## Exercise details
Report each line from the entries in which "perovskite" can be found.

•••

A (101) film of PtSi (thickness ≈ 8 Å) was studied in BEEF-vdW, where its work function Φ equals 4.90 eV. The (100) surface of Hf2MoSi2 (space group P4/mbm) (6.6 Å film) was studied in DFT (PBEsol), where its work function Φ equals 4.18 eV. the (10$\bar{1}$0) hexagonal Ir$_3$RuLa$_2$ surface (space group No. 194) (thickness t = 9.4 Å) was studied in hybrid DFT (HSE06), where its work function Φ equals 2.61 eV. A (101) film of AgScAs$_2$ (thickness ≈ 11 Å, indices referred to the ordered cell, Pd substituted for the outermost Ag) was studied in DFT (LDA), where its work function Φ equals 4.04 eV. the (110) tetragonal SnCo$_4$Sc$_5$ surface (space group No. 123) (thickness t = 8.7 Å) was studied in hybrid DFT (HSE06) (remark: doubtful), where its work function Φ equals 3.83 eV. The (0001) surface of ScAl2Si2 (space group P-3m1) (18.5 Å film) was studied in DFT (r2SCAN), where its work function Φ equals 4.16 eV. Within hybrid DFT (HSE06), a (001) film of InZn$_3$ (thickness ≈ 8 Å) is found to have a work function Φ of 4.33 eV. Within DFT (PBEsol), the (11$\bar{2}$0) rhombohedral RhTi$_2$N surface (space group No. 166) (thickness t = 5.8 Å) is found to have a work function Φ of 3.59 eV. Within vdW-DF3-opt2, the (100) tetragonal Zn$_2$CaSi$_2$ surface (space group No. 139) (thickness t = 4.2 Å) is found to have a work function Φ of 3.83 eV. Within DFT (LDA), the (101) surface of Co2Cu2Al (space group I4/mmm) (8.2 Å film) is found to have a work function Φ of 4.27 eV. Within SG4, a (101) film of Cu$_3$Ag$_2$ (thickness ≈ 8 Å) is found to have a work function Φ of 4.25 eV. A (110) film of SnBeSb$_2$ (thickness ≈ 11 Å, indices referred to the ordered cell, Bi substituted for the outermost Sb) was studied in optB86b-vdW, where its work function Φ equals 4.39 eV. Within DFT (PBEsol), a (110) film of Pt$_8$V (thickness ~12 Å, Ni replacing the outermost Pt atoms) is found to have a work function Φ of 4.72 eV. Within vdW-DF-cx, a (101) film of PtTe (about 14 Å thick) is found to have a work function Φ of 4.85 eV. Within hybrid DFT (HSE06), a (100) film of BaMnN3 (about 8 Å thick (on the ordered crystal's own axes), with Re for the outermost Mn) is found to have a work function Φ of 4.09 eV. Within hybrid DFT (HSE06), the (10-10) surface of HfMoAs (space group P-62m) (12.2 Å film) is found to have a work function Φ of 3.83 eV.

Calculated properties

Y/Al co-doped SrTiO3 perovskite (6 Y replacing Sr and 6 Al replacing Ti per 8 f.u.) (one quasi-random cell, stress-free, space group Pm, pseudocubic axes a ≤ b ≤ c) was studied in PBEsol on r²SCAN+rVV10 geometries (remark: not checked against measurements), where its mean O Born charge Z* parallel to a equals -2.44 e, its ⟨Z*bb⟩ of O equals -2.48 e and its average dynamical effective charge of oxygen in the c direction equals -2.40 e.
Ruddlesden-Popper Sr2TiO4 ((001) film at -1% biaxial strain, space group I4/mmm, the ideal Ruddlesden-Popper cell's axes a ≤ b) was studied in PBEsol on r²SCAN+rVV10 geometries (remark: not checked against measurements), where its mean O Born charge Z* parallel to a equals -2.98 e, its ⟨Z*bb⟩ of O equals -2.98 e and its average dynamical effective charge of oxygen in the c direction equals -2.61 e.
Within PBEsol on r²SCAN+rVV10 geometries, a rutile TiO2/SiO2 (110) superlattice (2 and 1 cation planes in turn, stress-free, space group Cmcm, the ideal rutile cell's axes a ≤ b) (remark: not checked against measurements; functionals give different space groups; one mode may be slightly unstable) is found to have a mean O Born charge Z* parallel to a of -2.62 e, a ⟨Z*bb⟩ of O of -2.62 e and an average dynamical effective charge of oxygen in the c direction of -3.26 e.
Within PBEsol on r²SCAN+rVV10 geometries, rutile TiO2 with 1 Al for Ti and 1 F for O in 8 formula units (lowest arrangement found, (110) film at 0% biaxial strain, space group Cm, the ideal rutile cell's axes a ≤ b) (remark: not checked against measurements) is found to have a mean O Born charge Z* parallel to a of -2.83 e, a ⟨Z*bb⟩ of O of -2.83 e, an average dynamical effective charge of oxygen in the c direction of -3.37 e, a mean F Born charge Z* parallel to a of -1.57 e, a ⟨Z*bb⟩ of F of -1.57 e and an average dynamical effective charge of fluorine in the c direction of -1.69 e.
Within PBEsol on r²SCAN+rVV10 geometries, Ruddlesden-Popper Sr3Ti2O7 with 1 La for Sr and 1 Al for Ti in 2 formula units (lowest arrangement found, stress-free, space group Amm2, the ideal Ruddlesden-Popper cell's axes a ≤ b) (remark: not checked against measurements) is found to have a mean O Born charge Z* parallel to a of -2.83 e, a ⟨Z*bb⟩ of O of -2.83 e and an average dynamical effective charge of oxygen in the c direction of -2.72 e.
a rutile TiO2/SnO2 (100) superlattice (5 and 1 cation planes in turn, stress-free, space group P2/m, the ideal rutile cell's axes) was studied in PBEsol on r²SCAN+rVV10 geometries (remark: not checked against measurements; the rutile cell can't hold a distortion that may lower it), where its mean O Born charge Z* parallel to a equals -2.89 e, its ⟨Z*bb⟩ of O equals -2.96 e and its average dynamical effective charge of oxygen in the c direction equals -3.55 e.
Within PBEsol on r²SCAN+rVV10 geometries, perovskite SrZrO3 (stress-free, space group Pnma, pseudocubic axes a ≤ b ≤ c) (remark: not checked against measurements) is found to have a mean O Born charge Z* parallel to a of -2.80 e, a ⟨Z*bb⟩ of O of -2.82 e and an average dynamical effective charge of oxygen in the c direction of -2.82 e.
a (001) superlattice of rutile TiO2 and SnO2 (1 and 3 cation planes in turn, stress-free, space group Cmmm, the ideal rutile cell's axes a ≤ b) was studied in PBEsol on r²SCAN+rVV10 geometries (remark: not checked against measurements), where its mean O Born charge Z* parallel to a equals -2.33 e, its ⟨Z*bb⟩ of O equals -2.33 e and its average dynamical effective charge of oxygen in the c direction equals -2.61 e.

DFT results

formula & symmetry & system & theory & result & observed \\
\hline
NiY2Zn16 & R3m, No. 160 & - & r²SCAN+DMFT at 600 K with a fixed double counting, paramagnetic & paramagnet's gap by DMFT 0.0 eV; mass enhancement by DMFT 1.04; electronic heat capacity coefficient γ by DMFT, per formula unit 15.1 mJ/(mol K²); largest instantaneous local moment along one axis by DMFT 0.89 μB; paramagnet's largest lasting local moment along one axis by DMFT 0.05 μB & - \\
LuPt & Pnma, No. 62 & - & r²SCAN & formation energy -1.4 eV per atom & formation enthalpy -236.8 kJ/mol (298 K, high temperature calorimetry) \\
Fe3Li5O8 & Cmc21, No. 36 & - & r²SCAN+U & formation energy -1.8 eV per atom & - \\
Se5SnTl2 & I4/mcm, No. 140 & - & r²SCAN+rVV10 & density 6.98 g/cm³; energy above competing phases 22 meV/atom; cohesive energy 3.05 eV/atom & - \\
La3Ni2O7 & Cmcm & - & r²SCAN & shear modulus 68 GPa; Young's modulus 178 GPa & - \\
CdHgSSe & R3m, No. 160 & - & r²SCAN+rVV10 & calculated least direct gap 0.15 eV & - \\
Ca2NbO4 & Pbam & - & r²SCAN & net magnetic moment 0.0 μB per atom & - \\
CrCuO2 & P63/mmc, No. 194 & - & r²SCAN & volume 11 Å³ per atom & volume 10.92 Å³/atom (diffraction) \\
CoHf2 & I4/mcm, No. 140 & - & PBEsol+DMFT at 600 K with a fixed double counting, paramagnetic & paramagnet's gap by DMFT 0.0 eV; mass enhancement by DMFT 1.11; electronic heat capacity coefficient γ by DMFT, per formula unit 8.6 mJ/(mol K²); largest instantaneous local moment along one axis by DMFT 1.43 μB; paramagnet's largest lasting local moment along one axis by DMFT 0.15 μB & CoHf2 (E9_3, Fd-3m): band gap 0 eV (a metal, no gap) \\
TiTe3 & P21/m & (10-1) surface & r²SCAN+rVV10 & work function 4.6 eV & - \\
ThCr2Si2-type Co2ScSi2 & - & (001) face, NM calculation & r²SCAN & surface energy 1.9 J/m² & - \\
CaMnSb2 & P4/nmm, No. 129 & - & r²SCAN & magnetisation μ0M in r2SCAN 0.00 T & - \\
Al3CNNa4O13Si3 & Ccc2, No. 37 & - & diffusion Monte Carlo on cohesion (with LDA's fixed nodes, against r²SCAN) & correction by diffusion Monte Carlo to the cohesive energy 0.02 eV per atom & - \\
HfMnSi & Pnma & - & PBEsol+DMFT at 600 K with a fixed double counting, paramagnetic & paramagnet's gap by DMFT 0.0 eV; largest instantaneous local moment along one axis by DMFT 2.67 μB; paramagnet's largest lasting local moment along one axis by DMFT 1.97 μB & - \\
Cl6Cs2CuMn & C2/m, No. 12 & - & r²SCAN & calculated band gap 0.1 eV & - \\
POBr3 & Pnma & - & HSE06+D3 & calculated band gap 4.5 eV & - \\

Formula & Symmetry & System & Method & Remark & Top optical phonon [cm-1] \\
\hline
Au$_{2}$YSi$_{2}$ & I4/mmm & - & r2SCAN meta-GGA & without LO-TO splitting & 483 \\
NaMgAgF6 & P312 & on the lattice of NaMgCuF6 & r2SCAN meta-GGA & doubtful: the cells may be in different spin or electronic states, so their differences needn't come from the stated change; without LO-TO splitting & 498 \\
AuLaSO$_{2}$ & P2$_{1}$ & (001) plane strained biaxially by -3.6% & r2SCAN meta-GGA & without LO-TO splitting & 581 \\
RbFr$_{2}$H$_{3}$ & I4/mmm & - & r2SCAN meta-GGA & without LO-TO splitting & 634 \\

PBE gives LiSr4As2Te (I4/mcm) a net magnetic moment μ of 0.12 μ_B/atom.
r2SCAN predicts that Mn3HF5 (No. 31) has a ρ of 3.86 g/cm3, an energy relative to competing phases of 29 meV atom⁻¹ and an energy of cohesion of 4.21 eV per atom.
r²SCAN+rVV10 predicts that NbNBr (R-3m) has a net magnetic moment μ of 0.00 μ_B/atom.
HSE06 predicts that Cd2F (No. 164) has a calculated VBM–CBM gap of 0.00 eV.
r²SCAN+rVV10 gives RuOClF2 (P42/mnm) a site magnetic moment (max.) of 1.17 μB, a spontaneous magnetization of 0.00 T and a lowest energy among non-FM spin configurations, referenced to FM of -205.4 meV per magnetic atom.
r2SCAN predicts that Na2LiPO4 (No. 36) has a high-frequency dielectric constant ε∞ (r2SCAN) of 2.27.
r2SCAN gives TlCuFeSe2 (No. 119) a ρ of 7.20 g/cm3, an energy relative to competing phases of 45 meV atom⁻¹ and an energy of cohesion of 3.49 eV per atom.
LDA gives KZnBi (P-6m2) a net magnetic moment μ of 0.00 μ_B/atom.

Formula & Space group & Case & Theory & Remark & N(EF) [states/(eV atom)] \\
\hline
Os & P63/mmc & free-standing 0.95 nm diameter [10-10] nanowire, 24 atoms per repeat & RPBE on rescaled r2SCAN geometries & functionals differ widely on its moments & 1.22 \\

We ran DFT-r2SCAN on TiW2Re in No. 71 and found that its modulus of rigidity (G) is 132 GPa and its elastic modulus is 342 GPa.
When FeGa2F9 in No. 165 is calculated with r2SCAN+rVV10, the total magnetic moment per atom is 0.00 Bohr magnetons per atom.
When Ag2BeSiS4 in I-4 is calculated with DFT-HSE06, the computed minimum direct band gap is 3.52 eV and the computed E_gap with SO coupling is 3.37 eV.
We ran DFT-r2SCAN on Ni2SbTe in No. 187 and found that its modulus of rigidity (G) is 48 GPa and its elastic modulus is 126 GPa.
We ran GW (G₀W₀@r2SCAN) on Ba2Zr3S8 in No. 12 (start: r²SCAN) and found that its computed energy band gap is 2.72 eV.
When the (001) surface of Eu2Si in Pnma is calculated with RPBE, the Ead of N using RPBE is -1.14 eV.
When the InAsTe (001) surface in No. 62 is calculated with r2SCAN+rVV10, the ionization potential is 5.26 eV.
When Bi4CdTe7 in No. 164 is calculated with HSE06+D3, the computed energy band gap is 0.58 eV.
When Ag2CdGaSe4 in No. 31 is calculated with r2SCAN+rVV10, the bulk modulus K is 54 GPa.
Experiment gives Zr3N4 (Pnma) a band gap of 1.8 eV (optical absorption). We ran evGW0 on Zr3N4 in Pnma and found that its computed energy band gap is 1.99 eV.
When AgIn8As7S32 in No. 1 is calculated with r2SCAN+rVV10, the heat of formation is -0.23 eV per atom.
When Pr24Mg7Nb in No. 123 is calculated with DFT-r2SCAN (remark: 4f moments left out; the magnetic order is undecided), the total magnetic moment per atom is 0.00 Bohr magnetons per atom.
When I-copper tungsten selenide is calculated with r2SCAN+rVV10, the average volume per atom is 23.5 A^3/atom.
We ran an optimally tuned hybrid (PBE-based) on PaSbO5 in No. 51 and found that its optimally tuned short-range exact-exchange fraction is 27.3 % and its ⟨r²⟩ − ⟨r⟩² of the Wannier function used for tuning is 0.86 Å².
We ran DFT-PBEsol on SrCuBi in P63/mmc and found that its average volume per atom is 26.7 A^3/atom.
We ran DFT-r2SCAN on HfZr2Ir3 in No. 71 and found that its computed energy band gap is 0.00 eV.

[PBEsol on HSE06 bands + spin-orbit coupling] TiSiC2 (space group P-4m2): hole mobility in the ab plane at room temperature = 194.5 cm²/Vs, mobility of holes in the c direction at room temperature = 335.3 cm²/Vs, in-plane averaged hole mobility μh (strained plane, T = 300 K) = 264.9 cm²/Vs, 300 K hole mobility in the direction normal to the strained plane = 194.5 cm²/Vs
[DFT (PBE)] Mo (molybdenum): cell volume per atom = 15.8 Å³ per atom; vs lab value: volume = 15.59 Å³/atom (diffraction)
[DFT (PBEsol)] C40 vanadium disilicide: electronic density of states near the Fermi level (within about 0.2 eV) = 0.583 states/eV per atom, Voigt–Reuss–Hill shear modulus = 157.5 GPa, Young's modulus (Voigt–Reuss–Hill average) = 369.4 GPa, elastic stiffness c11 = 394.9 GPa, elastic stiffness c12 = 62.10 GPa, elastic stiffness c13 = 79.37 GPa; vs lab value: shear modulus = 142 GPa, Young's modulus = 342.6 GPa (single crystal, Hill average of measured single-crystal elastic constants), C11 = 357.8 GPa (experimental value quoted from Chu et al. 1996), C12 = 50.6 GPa (experimental value quoted from Chu et al. 1996), C13 = 68.1 GPa (experimental value quoted from Chu et al. 1996)
[r2SCAN+D3(BJ)] calcium carbide-I (space group I4/mmm): cell volume per atom = 15.7 Å³ per atom; vs lab value: CaC2 (P-1): volume = 16.32 Å³/atom (diffraction)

Computed values

Ti2ZnN MAX phase was studied in MS0, where its volume per atom equals 13 Å³/atom.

Computed values

crystal  space group  method  result
SnBePSb  Cc, monoclinic  PET-OMAD-S (machine-learned potential)  Voigt–Reuss–Hill shear modulus 32.75 GPa; VRH Young's modulus 83.06 GPa; ν$_{VRH}$ 0.268; polycrystalline P-wave velocity 4.523 km/s; aggregate shear-wave velocity V$_S$ 2.546 km/s; Debye temperature from elastic constants 296.4 K
Al$_5$GaP$_4$As$_2$  Cm, monoclinic  PET-OMAD-S+D3(BJ) (machine-learned potential)  Voigt–Reuss–Hill shear modulus 38.92 GPa; VRH Young's modulus 100.8 GPa; ν$_{VRH}$ 0.295; theoretical Vickers hardness (H$_v$, empirical model) 5.877 GPa; polycrystalline P-wave velocity 6.460 km/s; aggregate shear-wave velocity V$_S$ 3.483 km/s
MgLiAsO$_4$  I$\bar{4}$, tetragonal  PBEsol  Voigt–Reuss–Hill shear modulus 20.52 GPa; VRH Young's modulus 54.53 GPa; elastic stiffness c11 76.50 GPa; elastic stiffness c12 38.48 GPa; elastic stiffness c13 46.89 GPa
RbSeO$_2$F  P2$_1$/m, monoclinic  SevenNet-0 (machine-learned potential)  Voigt–Reuss–Hill shear modulus 6.54 GPa; VRH Young's modulus 16.24 GPa; ν$_{VRH}$ 0.243; polycrystalline P-wave velocity 2.456 km/s; aggregate shear-wave velocity V$_S$ 1.432 km/s; Debye temperature from elastic constants 167.6 K
ZrSn$_3$O  Pm$\bar{3}$m, cubic  MACE-MPA-0 (machine-learned potential)  Voigt–Reuss–Hill shear modulus 38.70 GPa; VRH Young's modulus 106.2 GPa; elastic stiffness c11 192.1 GPa; elastic stiffness c12 111.9 GPa; elastic stiffness c44 37.80 GPa; ν$_{VRH}$ 0.372
ScZrNi4Al2  P-6m2  SevenNet-l3i5 (machine-learned potential)  Voigt–Reuss–Hill shear modulus 46.72 GPa; VRH Young's modulus 126.5 GPa; elastic stiffness c11 213.0 GPa; elastic stiffness c12 121.9 GPa; elastic stiffness c13 105.3 GPa; elastic stiffness c33 206.6 GPa
Li$_8$Pt  I4/mmm, tetragonal  PET-OMat-S (machine-learned potential)  Voigt–Reuss–Hill shear modulus 9.63 GPa; VRH Young's modulus 25.03 GPa; elastic stiffness c11 36.04 GPa; elastic stiffness c12 10.99 GPa; elastic stiffness c13 14.79 GPa; elastic stiffness c33 34.55 GPa
MoWTa$_6$  I4/mmm, tetragonal  PET-OMAD-S (machine-learned potential)  Voigt–Reuss–Hill shear modulus 45.91 GPa; VRH Young's modulus 127.7 GPa; elastic stiffness c11 256.0 GPa; elastic stiffness c12 178.3 GPa; elastic stiffness c13 158.2 GPa; elastic stiffness c33 257.7 GPa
Computed values

Within MACE-MPA-0 (machine-learned potential), Nb2CrSi6 (C222) (remark: without LO-TO splitting) is found to have a maximum zone-center phonon frequency (no LO-TO splitting) of 423 cm^-1.
Sn3SiC (Ima2) was studied in LDA (remark: doubtful: it includes the strain energy of another functional's geometry), where its formation energy equals 0.39 eV/atom.
Within MACE-MPA-0 (machine-learned potential), Cu2FeGeSe4 (Pmn21) (remark: not the ground state) is found to have a Voigt–Reuss–Hill shear modulus of 20.58 GPa, a polycrystalline Young's modulus (Hill) of 55.17 GPa, a ν_H of 0.340, a longitudinal wave speed c_L in a polycrystal of 3.995 km s⁻¹, a transverse acoustic velocity v_T in polycrystalline form of 1.966 km s⁻¹ and a θ_D from the mean sound velocity of 233.6 K.
Within r2SCAN, PbPdHf (F-43m) is found to have an electron effective mass of 0.51 m_0.
Mo2Ta5 (C2/m) was studied in r2SCAN, where its density of states within about 0.2 eV of the Fermi energy equals 0.846 states/eV per atom, its Voigt–Reuss–Hill shear modulus equals 80.37 GPa, its polycrystalline Young's modulus (Hill) equals 214.9 GPa, its ν_H equals 0.337, its longitudinal wave speed c_L in a polycrystal equals 4.657 km s⁻¹ and its transverse acoustic velocity v_T in polycrystalline form equals 2.310 km s⁻¹.
Ga2ZnV (I-4m2) was studied in LDA, where its formation energy equals -0.17 eV/atom.
Within HSE06+D3(BJ), Sr3As2O4Te2 (R-3m) (remark: doubtful: it includes the strain energy of another functional's geometry) is found to have a formation energy of -1.60 eV/atom.
Within TASK, LiRu2Mn (R-3m) is found to have a magnetic moment of 0.00 Bohr magnetons per atom.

•••

## Task response
Y/Al co-doped SrTiO3 perovskite (6 Y replacing Sr and 6 Al replacing Ti per 8 f.u.) (one quasi-random cell, stress-free, space group Pm, pseudocubic axes a ≤ b ≤ c) was studied in PBEsol on r²SCAN+rVV10 geometries (remark: not checked against measurements), where its mean O Born charge Z* parallel to a equals -2.44 e, its ⟨Z*bb⟩ of O equals -2.48 e and its average dynamical effective charge of oxygen in the c direction equals -2.40 e.
Within PBEsol on r²SCAN+rVV10 geometries, perovskite SrZrO3 (stress-free, space group Pnma, pseudocubic axes a ≤ b ≤ c) (remark: not checked against measurements) is found to have a mean O Born charge Z* parallel to a of -2.80 e, a ⟨Z*bb⟩ of O of -2.82 e and an average dynamical effective charge of oxygen in the c direction of -2.82 e.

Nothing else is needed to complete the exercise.